Friday, August 14, 2015

Scott Pilgrim vs. the World

"Getting a Life"

Finally. A comedy that's ambitious, funny, and definitely not "coasting." If anything, Scott Pilgrim vs. The World might be working too hard for its laughs by violating every rule in the book: episodic, fast, edited in a deliberately outre style with images crashing into each other, stepping on and crushing dialogue, seamlessly merging, not unlike "The Archers," reality and fantasy. Indeed, you're never sure if what you're seeing is reality, or merely the Red Bull fueled fantasies of its lead character, Scott Pilgrim (Michael Cera, appearing "scruffy," thin and even more chinless than usual) young adult, but in name only. And the movie manages to sustain the breathless pace its entire length, without losing its inventiveness or attitude.

That's something of a surprise as director Edgar Wright's previous films, like Shaun of the Dead, and Hot Fuzz, outwore their welcomes at the 2/3 mark but kept on going. Scott Pilgrim vs. The World starts out of the gate fast and only lets up at its resolution (appropriately), in a melange of styles and techniques, while also shifting the narrative into over-drive with cartoony and comics graphics touches that invade and overlay photo-reality. Fight Club and Stranger Than Fiction did the same with a formalist style, but "Pilgrim" suffuses it with an energetic slacker zeal, as if these things were appearing off the top of its protagonist's head (which, in the narrative, it probably is). A movie hasn't been this anarchistically fun to watch tearing apart movie-sensibilities since...oh...Fight ClubMoulin Rouge!, or, hell, Citizen Kane.* Film-making rules are bent almost in two, but never break the narrative flow. This is good stuff.**
I've stayed away from reading any reviews (which is my M.O.), but a scan of headlines leads one to think that the film has turned off its "Gamer" audience.
I can see where the argument would come: it's really not about gaming (not in the electronic sense) and whimsically lampoons the culture using its tropes and excesses against it. On a deeper level, however, it manages to take the insular mind-set and short-term rewards and gratification of gaming and place it in context into the real world. And finds it wanting in the course of a life. At the same time, it manages to make the sensibilities of gaming concepts—the nexus-choices of "Continue?," "Adding a life," and "Game Over," and draw parallels to painful life-lessons—real ones—that legitimize the story-line, gaming structure and the very reason for making the movie. Very, very smart.
Now, this is a lot of "deep thought" for a teen-relationship (kinda) movie, and I run the risk of gilding the lily, and worse, building high anticipation which might kill the appreciation for what is there in the theater.*** But, more light-bulbs went off for me in this one, about how to use the craft to tell a story, and, in context, of achieving something more than the instant gratification that permeates our society (and the damage it can create) than anything I've seen in awhile.
It also managed to save, for me, what has been a rather disappointing movie Summer. It's also the kind of high-concept circus act that the director can only pull off once—another movie in this style would lay him open to suggestions that he's a "one-trick pony." But, if he can bring this kind of sensibility to this project, imagine where that mind could go in the future. It makes one anticipate, and excited for, what can happen in the future.  As for now, Wright's taken things to a whole new level.

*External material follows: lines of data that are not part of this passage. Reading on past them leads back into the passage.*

Relaxed surfaces of Ga2MgSiN4 (Pmn21)

Miller indices refer to the conventional cell with roughly a = 6.4 Å, b = 5.4 Å, c = 5.1 Å. A slab's termination, or an adsorbate's site, needn't be the most stable one. Unless it was free, the lattice is the bulk crystal's, which may come from another functional.

A (101) slab (24 Ga, 12 Mg, 48 N and 12 Si atoms), relaxed in r2SCAN with the first 36 atoms held:
96
Lattice="8.1805 0 0 0 10.7741 0 0 0 26.2748" pbc="T T F"
Mg 6.567 0.862 11.145
Mg 2.477 4.525 11.145
Mg 6.567 6.249 11.145
Mg 2.477 9.912 11.145
N 2.008 1.061 11.735
N 6.098 4.326 11.735
N 2.008 6.448 11.735
N 6.098 9.713 11.735
Ga 3.762 1.778 12.116
Ga 7.853 3.609 12.116
Ga 3.762 7.165 12.116
Ga 7.853 8.996 12.116
N 7.609 1.767 12.69
N 3.518 3.62 12.69
N 7.609 7.155 12.69
N 3.518 9.007 12.69
Si 0.922 0.962 13.101
Si 5.012 4.425 13.101
Si 0.922 6.349 13.101
Si 5.012 9.812 13.101
N 4.707 0.728 13.485
N 0.617 4.659 13.485
N 4.707 6.115 13.485
N 0.617 10.046 13.485
Ga 6.253 1.778 14.097
Ga 2.163 3.609 14.097
Ga 6.253 7.165 14.097
Ga 2.163 8.996 14.097
N 1.659 1.767 14.464
N 5.749 3.62 14.464
N 1.659 7.155 14.464
N 5.749 9.007 14.464
Mg 3.399 0.862 15.13
Mg 7.489 4.525 15.13
Mg 3.399 6.249 15.13
Mg 7.489 9.912 15.13
Mg 1.221 1.286 7.537
Mg 5.311 9.488 7.537
N 5.206 0.759 7.74
N 0.92 3.622 7.697
N 5.01 7.152 7.697
N 1.116 10.015 7.74
Ga 6.586 1.787 8.359
Ga 2.637 3.681 8.352
Ga 6.727 7.093 8.352
Ga 2.496 8.987 8.359
N 6.58 3.582 8.741
N 2.49 7.193 8.741
N 2.691 1.791 8.79
N 6.781 8.983 8.79
Si 8.127 4.256 8.975
Si 4.037 6.518 8.975
Si 4.13 0.899 9.074
Si 0.04 9.875 9.074
N 3.767 4.768 9.401
N 7.858 6.006 9.401
N 7.896 0.812 9.457
N 3.806 9.962 9.457
Ga 5.271 3.676 10.075
Ga 1.181 7.098 10.075
Ga 1.258 1.832 10.159
Ga 5.349 8.942 10.159
N 4.839 1.757 10.472
N 0.731 3.648 10.494
N 4.821 7.126 10.494
N 0.749 9.017 10.472
N 2.941 4.355 15.713
N 7.031 6.419 15.713
N 6.973 1.108 15.782
N 2.883 9.666 15.782
Ga 0.577 1.705 16.095
Ga 4.674 3.641 16.054
Ga 0.584 7.133 16.054
Ga 4.667 9.07 16.095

* Okay, lest this be taken out of context ("He's comparing
'Scott Pilgrim vs. the World' to 'Citizen Kane?'!) and I'm accused of Kael-esque hyperbole, I found the same sense of film-making brio in this one that I've found in the others.  I always find this exciting, whoever does it, even if the results are ultimately to a less than satisfying experience.  I'm all for pushing the envelope, but the results have to be more than a good-looking envelope.  There's got to be a good message inside it, too.


 ** And, there's another layer—the sound design.  This one may be my winner for "Best Use of Sound" for the year, tossing in music and effects in a giddy montage that's constantly inventive and supportive.  I've tried to do this sort of stuff in my work—specifically for the old "Bill Nye the Science Guy" show—but, I could only aspire to the level that "Scott Pilgrim" does. Bravo. (Clapclapclap)
*** Notice, please, that I haven't done a plot synopsis, quoted good lines (which there are, a-plenty) or said anything about the movie other than a basic wash-and-rinse of the film-going experience.  There are too many surprises, and too fine a resolution, to go about spoiling one's viewing.  I want to keep your preconceptions of this movie (which I hope you'll do) as spoiler-free as possible.  Go in expecting nothing, and this will be a better film—for you—for it.